Constructing the model was the first step, but the researchers needed to check that their simulation actually lined up with reality. So a field experiment was set up in the peatlands of the colorfully-named Bonanza Creek Experimental Forest, located 20 miles southwest of Fairbanks, Alaska and full of fens and bogs. There, three controlled sections of peatlands could be observed: a control area and areas with experimenter-manipulated low or high water tables.
Scientists took long-term measurements of methane and carbon dioxide flux at the sites, and compared the results to what the model would have predicted given the weather conditions. When the predictions and measurements didn’t align, the model was recalibrated to produce results closer to reality.

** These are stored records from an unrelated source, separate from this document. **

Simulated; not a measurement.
{"formula": "Bi2W2O9", "space_group": "Pbcn", "property": "point defect", "of": {"defect": "N on O's site", "site": ["O", "8d", 0.0879, 0.4694, 0.9937]}, "method": {"name": "HSE06 supercell at one k-point, with the atoms held where r²SCAN left them after a search in PBEsol, and corrected for its size", "program": "VASP 6.6.1, with our DFT code for the band gap and the permittivities, and pydefect 0.10.1 for the correction", "known_error": "Only two deep acceptors' levels were checked, which were 0.06 and 0.13 eV deeper than measured."}, "notes": ["Only the nearest neighbours are listed, so longer bonds may be left out.", "In such a compound of Bi and W, HSE06's gap may be too wide as well as too narrow, and the levels' depths err with it."], "caution": "Some of these results are doubtful; see the notes after them.", "values": {"host_band_gap_eV": 3.57, "stable_charges": null, "transition_levels": [{"charges": "+3/+2", "above_valence_band_eV": 0.78, "below_conduction_band_eV": 2.79}, {"charges": "+2/-1", "above_valence_band_eV": null, "below_conduction_band_eV": null}]}, "structure": {"cell": {"a": 23.836, "b": 5.436, "c": 5.458}, "sites": [["Bi", "8d", 0.1963, 0.2282, 0.1342], ["W", "8d", 0.0764, 0.2543, 0.6666], ["O", "4c", 0, 0.6911, 0.25], ["O", "8d", 0.0655, 0.0424, 0.4254], ["O", "8d", 0.0879, 0.4694, 0.9937], ["O", "8d", 0.1515, 0.1809, 0.7268], ["O", "8d", 0.2498, 0.012, 0.4141]], "relaxed_in": "r²SCAN", "starting_structure": "a measured one from the Crystallography Open Database"}, "ground_state": {"method": "r²SCAN", "program": "our DFT code", "energy_above_hull_meV_per_atom": 0, "magnetic_order": "none"}, "notes_on_the_results": {"notes": ["Charges from +3 to −1 were calculated, in a supercell of 208 atoms whose images lie 10.9 Å apart. There, at one mean-value k-point, away from Γ, VASP relaxed 23 defect structures with PBEsol, and then, with r²SCAN, the best at each charge that the defect held. A relaxation stops, often at its first step in the second functional, once it is predicted to gain under 4 meV more in the first or 8 meV in the second, and that gain is counted. One that runs out of steps may have up to 50 meV left. The size correction (after Kumagai and Oba) uses a static permittivity of 31 to 56 by axis. Of three sites it is on the one that is lowest at a charge of −1, by 0.18 and 0.24 eV in PBEsol. Its other charges were started only there, and on another site its levels may differ. Of the nine sites that O has, only three were calculated.", "VASP then ran HSE06 on six of the defect's structures and on the perfect cell, with the atoms held. Those are the states that were stable in r²SCAN or might become so, and the hybrid hasn't tested any other charge. The valence-band top is the perfect cell's highest level, moved by r²SCAN's step from its k-point to the true top, and the gap of 3.6 eV is HSE06's by our DFT code. These values leave out spin–orbit coupling, which narrows the ground state's gap by 0.09 eV.", "The study in r²SCAN has these doubts. The closed shell at a charge of +1 came out unstable beside a stable open one, from whose structure it wasn't started. So a lower form or spin of it may have been missed, and its energy and levels aren't settled. The hybrid ran only on its structures, so a level beside a charge of +1 isn't settled here either.", "As the Fermi level rises through the gap, the defect's charge seems to go from +3 to +2, then −1. (+3/+2) lies 0.78 eV above the valence-band top and 2.79 eV below the conduction-band bottom. (+2/−1) isn't settled, and came out 1.45 eV above the valence-band top and 2.12 eV below the conduction-band bottom. It takes more than one electron at once (negative U), and there the charge +1 lies 0.28 eV higher and 0 lies 0.32 eV higher.", "Counting from the valence-band top, the study from r²SCAN's energies, in the same gap, has (+3/+2) at 0.82 eV; (+2/−1) at 1.34 eV. Not all of that study's levels are settled.", "At a charge of −1, it has 2 W at 1.77 to 2.06 Å, where O had 2 W at 1.79 to 2.15 Å. At a charge of +2, with one unpaired electron and 80% of the atoms' spin on one N and one O, it has 1 O at 1.34 Å and 1 W at 2.10 Å, where O had 2 W at 1.79 to 2.15 Å (of which 1 W is now 2.13 Å away), and one O atom has moved 1.5 Å towards the defect's site. At a charge of +3, it has 1 O at 1.25 Å and 1 W at 2.16 Å, where O had 2 W at 1.79 to 2.15 Å (of which 1 W is now 2.22 Å away), and one O atom has moved 1.8 Å towards the defect's site.", "At a charge of +3, HSE06 leaves a force of 1.2 eV/Å, net of any in the perfect cell, on an atom, so that state might gain up to some tenths of an eV by relaxing.", "The remaining notes are on the crystal's structure and ground state.", "The crystal's relaxation began in space group Pna2_1 with 52 atoms in the primitive cell, and ended within 0.03 Å of the higher symmetry of space group Pbcn.", "Without spin–orbit coupling, a wide gap in r²SCAN of an oxide of Bi is typically within about 10% of the measured edge of absorption."]}, "run_times": {"this_property": ["Our DFT code, r²SCAN single point (52 atoms, 18 k-points): 45 s on 4 vCPUs (AMD EPYC).", "Our DFT code, r²SCAN single point (52 atoms, 50 k-points): 35 s on 16 vCPUs (AMD EPYC).", "Our DFT code, HSE06 single point with band energies (52 atoms, 18 k-points, bands at 4 k-points): 6.8 min on 32 vCPUs (AMD EPYC).", "Our DFT code, r²SCAN single point with band energies (52 atoms, 30 k-points, bands at 4 k-points): 36 s on 16 vCPUs (AMD EPYC).", "Our DFT code, r²SCAN DFPT Γ-point phonons, permittivity and Born charges with their ground state (52 atoms, 24 k-points, further k-points of its own for the field's response): 12 min on 16 vCPUs (AMD EPYC).", "pydefect, finite-size charge corrections, 37 runs: 3 to 7 s each on 4 vCPUs, summing to 2.4 min.", "Its runs, timed or not, include those on the perfect crystal, and the semilocal search for the defect's structures."]}}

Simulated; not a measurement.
{"series": "CH3C(CH3)NC* → CH3C(CH2)NC* + H* on NiSi(111)", "what_changes": "the layer that covers the face", "about": "These values are gathered from the members' own records, and the series may have further members that aren't given here. A pair of members is compared in the methods that have both. The methods disagree on it if two put it in opposite orders, each by more than any stated margin, and it's otherwise too close to tell if one is within that margin. Signs are counted likewise. A percentage is null where the mean size is within the margin. Agreement between methods doesn't show that they're right.", "quantities": [{"quantity": "the top above the reactants, in eV", "methods_and_checks": ["Plane-wave PAW DFT. rev-vdW-DF2 made the structures and vibrations, from starts that learned potentials proposed, and r²SCAN+rVV10, optB88-vdW and RPBE are single points on those structures. optB88-vdW is close kin to rev-vdW-DF2, so their agreement shows little. RPBE has no dispersion, so it binds large fragments too weakly, to the slab and to each other. A star marks what is adsorbed. Energies are electronic, with no zero-point energy unless they say so. PET-MAD ran with D3 dispersion. A covered cell keeps its whole layer, and no barrier to getting through that is counted. Against 15 barriers of small molecules on Ru, Rh, Ir and NiAl, derived from measurements (three are those of functionals that match molecular beams, one of them RPBE), the mean absolute error was 0.41 eV (46% of the mean size) in rev-vdW-DF2, 0.50 (55%) in r²SCAN+rVV10, 0.35 (39%) in optB88-vdW and 0.16 (18%) in RPBE. On average rev-vdW-DF2 put the 7 from the gas 0.56 eV (77%) too low, the 5 splittings on the surface 0.29 eV (31%) too low and the 3 recombinations 0.28 eV (22%) too high. In rev-vdW-DF2, 29 differences between them of over 0.2 eV (0.87 on average) were 58% off, and 86% had the right sign. So rev-vdW-DF2 missed our pass mark (0.2 eV and 25%, with differences under 50% off and 85% right in sign). RPBE met it. Trends between faces are barely tested. No measured case had a halogen, a precursor or a large ligand, or was on Mo or a silicide. That check is of clean faces. Among spectators only two values were checked, water's binding among O on Ru and CO's barrier to burning among O on Rh (with 0.44 of a layer, against the measured 0.5), and the mean absolute error was 0.18 eV (20% of the mean size) in rev-vdW-DF2, 0.33 (37%) in r²SCAN+rVV10, 0.18 (21%) in optB88-vdW and 0.27 (30%) in RPBE. These are too few for a pass."], "members": [{"member": "none", "rev-vdW-DF2": 1.49, "r²SCAN+rVV10": 1.54, "optB88-vdW": 1.46, "RPBE": 1.61}, {"member": "Si*, 15 in the cell, or 13.0 a nm²", "note": "Its own record lists doubts.", "rev-vdW-DF2": 0.84, "r²SCAN+rVV10": 1.0, "optB88-vdW": 0.79, "RPBE": 0.92}], "agreement": {"margin": 0.05, "all methods but RPBE": {"on_each_member's_sign": {"agree": 2, "disagree": 0}, "on_each_pair's_order": {"agree": 1, "disagree": 0}}, "all methods": {"on_each_member's_sign": {"agree": 2, "disagree": 0}, "on_each_pair's_order": {"agree": 1, "disagree": 0}}, "r²SCAN+rVV10 against rev-vdW-DF2": {"on_each_member's_sign": {"agree": 2, "disagree": 0}, "on_each_pair's_order": {"agree": 1, "disagree": 0}, "mean_difference": 0.105, "mean_absolute_difference_as_percent_of_the_mean_size": 9.0, "mean_absolute_difference_in_changes_between_members_as_percent_of_their_mean_size": 16.9}, "optB88-vdW against rev-vdW-DF2": {"on_each_member's_sign": {"agree": 2, "disagree": 0}, "on_each_pair's_order": {"agree": 1, "disagree": 0}, "mean_difference": -0.04, "mean_absolute_difference_as_percent_of_the_mean_size": 3.4, "mean_absolute_difference_in_changes_between_members_as_percent_of_their_mean_size": 3.1}, "RPBE against rev-vdW-DF2": {"on_each_member's_sign": {"agree": 2, "disagree": 0}, "on_each_pair's_order": {"agree": 1, "disagree": 0}, "mean_difference": 0.1, "mean_absolute_difference_as_percent_of_the_mean_size": 8.6, "mean_absolute_difference_in_changes_between_members_as_percent_of_their_mean_size": 6.2}}}]}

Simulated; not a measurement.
{"formula": "Rh4Zn3Ge", "space_group": "I4/mmm", "property": "optical response and colour of a metal", "method": {"name": "r²SCAN", "program": "dft", "known_error": "In our tests on 21 metals, its reflectance near 633 nm missed the measured one by 4 percentage points in the median, but by 19 to 28 in copper, TiN and AuAl₂, and in an earlier test by 38 in VN."}, "notes": ["The spectrum is that of independent particles, without local fields or spin–orbit coupling. The free electrons' damping isn't calculated, but taken as 0.1 eV. The transitions between bands are smeared by 0.1 eV, and their lifetimes, which would smooth peaks and dips, are left out.", "A reflectance is a flat surface's at normal incidence, and the colour is that of its mirror reflection in daylight. They and ε are means over polarisations. The film is free-standing and has that mean ε, and the sunlight is AM1.5G. The sphere is far smaller than the wavelength, and a value for a range is a mean over photon energy. The dip is the lowest clear local minimum from 390 to 750 nm, and its place is only rough.", "The lowest plasmon is taken as the first energy at which ε₁ rises through zero with an ε₂ under 2, or under 5 if that zero is sharp. The strongest peak of energy loss can lie far higher. Over 8 eV ε₁ often grazes zero, so the plasmon can be many eV wide, and another zero could have counted. Its energy hasn't been tested against measurement."], "structure": {"cell": {"a": 4.222, "c": 11.953}, "sites": [["Rh", "8g", 0, 0.5, 0.1219], ["Zn", "2a", 0, 0, 0], ["Zn", "4e", 0, 0, 0.2467], ["Ge", "2b", 0, 0, 0.5]], "relaxed_in": "r²SCAN", "starting_structure": "a calculated one from the Alexandria database"}, "values": {"unscreened_plasma_energy_of_free_electrons_eV": 5.82, "least_unscreened_plasma_energy_over_polarisations_eV": 5.74, "polarisation_of_plasmon_and_onset": "none, as they are those of the mean ε", "lowest_plasmon_eV": 19.12, "interband_onset_eV": null, "reflectance_percent": {"450 nm": 51, "550 nm": 52, "633 nm": 48, "650 nm": 48}, "permittivity_at_633_nm": {"ε1": 3.1, "ε2": 16}, "dip_in_reflectance": {"wavelength_nm": 620, "reflectance_percent": 48}, "interband_ε2": {"0.5 eV": 14, "0.75 eV": 14, "1 eV": 15, "1.25 eV": 16, "1.5 eV": 17, "2 eV": 16, "3 eV": 12, "5 eV": 4.7}, "colour_CIELAB": {"L*": 77, "a*": -4, "b*": 0, "C*": 4}, "sunlight_absorbed_by_an_opaque_piece_percent": 43, "daylight_through_a_10_nm_film_percent": 24, "width_of_hyperbolic_range_eV": 0.0, "absorption_of_a_small_sphere_in_water_um2_per_um3": {"400 to 700 nm": 16, "700 to 1350 nm": 7.6}, "mean_interband_ε2_from_800_to_2500_nm": 15}, "ground_state": {"method": "r²SCAN", "program": "dft", "energy_above_hull_meV_per_atom": 8, "magnetic_order": "none"}, "notes_on_the_results": {"notes": ["The free electrons' plasma energy is 5.82 eV (5.9 across c and 5.7 along c). The mean ε₁ first rises through zero at 1.45 eV, but with an ε₂ of 18 that is too damped to count as a plasmon. The lowest zero that is sharp, or has little loss, is the plasmon at 19.12 eV.", "Up to 8 eV, the mean ε₂ of the transitions between bands has a local peak of 19 at 2.3 eV. It is already over 1 at 0.3 eV, the lowest energy that is looked at, so no onset is given. A clear window, in which it stays under 1 just above the plasmon, is looked for only where the plasmon lies under 5 eV.", "Between 0.5 and 5 eV, a small sphere of it in water absorbs with its most prominent peak at 4.48 eV, where its cross-section for each volume is 59 μm² per μm³ and ε is −0.04 + 6.0i for the polarisation that absorbs most. The sphere's plasmon needs ε₁ near −3.5 and a small ε₂.", "From 7.72 eV to 7.94 eV, ε₁ is negative for one polarisation and positive for another, and that is the widest of several such stretches. But to count as hyperbolic it has to be larger in size than ε₂ in both, and no such range is 0.05 eV wide. Within that stretch it comes nearest at 7.80 eV, where ε is 0.86 + 7.5i across c and −0.42 + 7.3i along c.", "The remaining notes are on the crystal's structure and ground state.", "The crystal lies 8 meV per atom above another structure of this formula, one built by analogy with a form of Rh₄Zn₃In, in space group R-3m."]}, "run_times": {"this_property": ["r²SCAN single point with independent-particle optics (8 atoms, 576 k-points, 114 bands, k·p interpolation between the k-points): 80 s on 4 vCPUs (AMD EPYC)."]}}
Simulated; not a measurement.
{"formula": "Mg2Cu3Zn", "space_group": "R-3m", "property": "optical response and colour of a metal", "method": {"name": "r²SCAN", "program": "dft", "known_error": "In our tests on 21 metals, its reflectance near 633 nm missed the measured one by 4 percentage points in the median, but by 19 to 28 in copper, TiN and AuAl₂, and in an earlier test by 38 in VN."}, "notes": ["The spectrum is that of independent particles, without local fields or spin–orbit coupling. The free electrons' damping isn't calculated, but taken as 0.1 eV. The transitions between bands are smeared by 0.1 eV, and their lifetimes, which would smooth peaks and dips, are left out.", "A reflectance is a flat surface's at normal incidence, and the colour is that of its mirror reflection in daylight. They and ε are means over polarisations. The film is free-standing and has that mean ε, and the sunlight is AM1.5G. The sphere is far smaller than the wavelength, and a value for a range is a mean over photon energy. The dip is the lowest clear local minimum from 390 to 750 nm, and its place is only rough.", "r²SCAN puts the filled d bands of Cu too high, so any transitions from them begin too low, in a true metal by some tenths of an eV.", "The lowest plasmon is taken as the first energy at which ε₁ rises through zero with an ε₂ under 2, or under 5 if that zero is sharp. The strongest peak of energy loss can lie far higher. Over 8 eV ε₁ often grazes zero, so the plasmon can be many eV wide, and another zero could have counted. Its energy hasn't been tested against measurement."], "values": {"unscreened_plasma_energy_of_free_electrons_eV": 7.6, "least_unscreened_plasma_energy_over_polarisations_eV": 7.31, "polarisation_of_plasmon_and_onset": "along c", "lowest_plasmon_eV": 12.24, "interband_onset_eV": null, "reflectance_percent": {"450 nm": 59, "550 nm": 74, "633 nm": 78, "650 nm": 79}, "permittivity_at_633_nm": {"ε1": -17, "ε2": 11}, "dip_in_reflectance": {"wavelength_nm": 410, "reflectance_percent": 51}, "interband_ε2": {"0.5 eV": 59, "0.75 eV": 38, "1 eV": 19, "1.25 eV": 22, "1.5 eV": 20, "2 eV": 10, "3 eV": 8.8, "5 eV": 3.8}, "plasmonic_quality_−ε1/ε2_at_633_nm": 1.5, "colour_CIELAB": {"L*": 89, "a*": -2, "b*": 12, "C*": 12}, "sunlight_absorbed_by_an_opaque_piece_percent": 23, "daylight_through_a_10_nm_film_percent": 34, "width_of_hyperbolic_range_eV": 0.0, "absorption_of_a_small_sphere_in_water_um2_per_um3": {"400 to 700 nm": 22, "700 to 1350 nm": 2.7}, "mean_interband_ε2_from_800_to_2500_nm": 29}, "structure": {"cell": {"a": 5.002, "c": 11.985}, "sites": [["Mg", "6c", 0, 0, 0.3759], ["Cu", "9d", 0.5, 0, 0.5], ["Zn", "3a", 0, 0, 0]], "relaxed_in": "r²SCAN", "starting_structure": "a calculated one from the Alexandria database"}, "ground_state": {"method": "r²SCAN", "program": "dft", "energy_above_hull_meV_per_atom": 0, "magnetic_order": "none"}, "notes_on_the_results": {"notes": ["The free electrons' plasma energy is 7.60 eV (7.3 across c and 8.2 along c). The plasmon is given for light polarised along c, where the crystal conducts best. With the transitions between bands, the lowest plasmon lies at 12.24 eV, where that polarisation's ε₁ rises through zero and ε₂, with the free electrons' part, is 0.86.", "Up to 8 eV, the mean ε₂ of the transitions between bands has a local peak of 9.8 at 3.2 eV. For light polarised along c, the ε₂ of the transitions between bands is already over 1 at 0.3 eV, the lowest energy that is looked at, so no onset is given. A clear window, in which it stays under 1 just above the plasmon, is looked for only where the plasmon lies under 5 eV.", "At 633 nm, depending on the polarisation, it reflects 75% across c and 84% along c, a contrast of 8 points by the unrounded values.", "The absorption of a small sphere of it in water has no strong, clear peak between 0.5 and 5 eV, but rises to 136 μm² per μm³ by 5 eV. The sphere's plasmon needs ε₁ near −3.5 and a small ε₂."]}, "run_times": {"this_property": ["r²SCAN single point with independent-particle optics (6 atoms, 9×9×9 k-mesh, 28 empty bands, k·p interpolation between the k-points): 7.0 min on 4 vCPUs (AMD EPYC)."]}}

After that process, the researchers could move from modeling the present to simulating the future. Three different emission scenarios from two global climate models were chosen to provide predicted weather conditions for the rest of the 21st century and fed into the peatlands model. For the first 50 years, the model predicts business as usual – as the Earth warms, photosynthesis increases, and the more carbon is sequestered inside the soil, providing something of a brake on the greenhouse effect. But somewhere around 2060, the model predicts that the peatlands will flip from being a carbon sink to being a carbon source, actually putting more carbon out into the atmosphere and potentially accelerating climate change in a positive feedback loop.
While uncertainty remains about the model’s predictions – and some important details, such as root dynamics and soil chemistry, are not yet built in – the results offer a warning about an under-the-radar consequence of climate change. While the predictions of most climate modeling are reported in terms of global impact, Fan’s model offers insight about a more localized effect…which nonetheless could ripple outward to affect the rest of the world.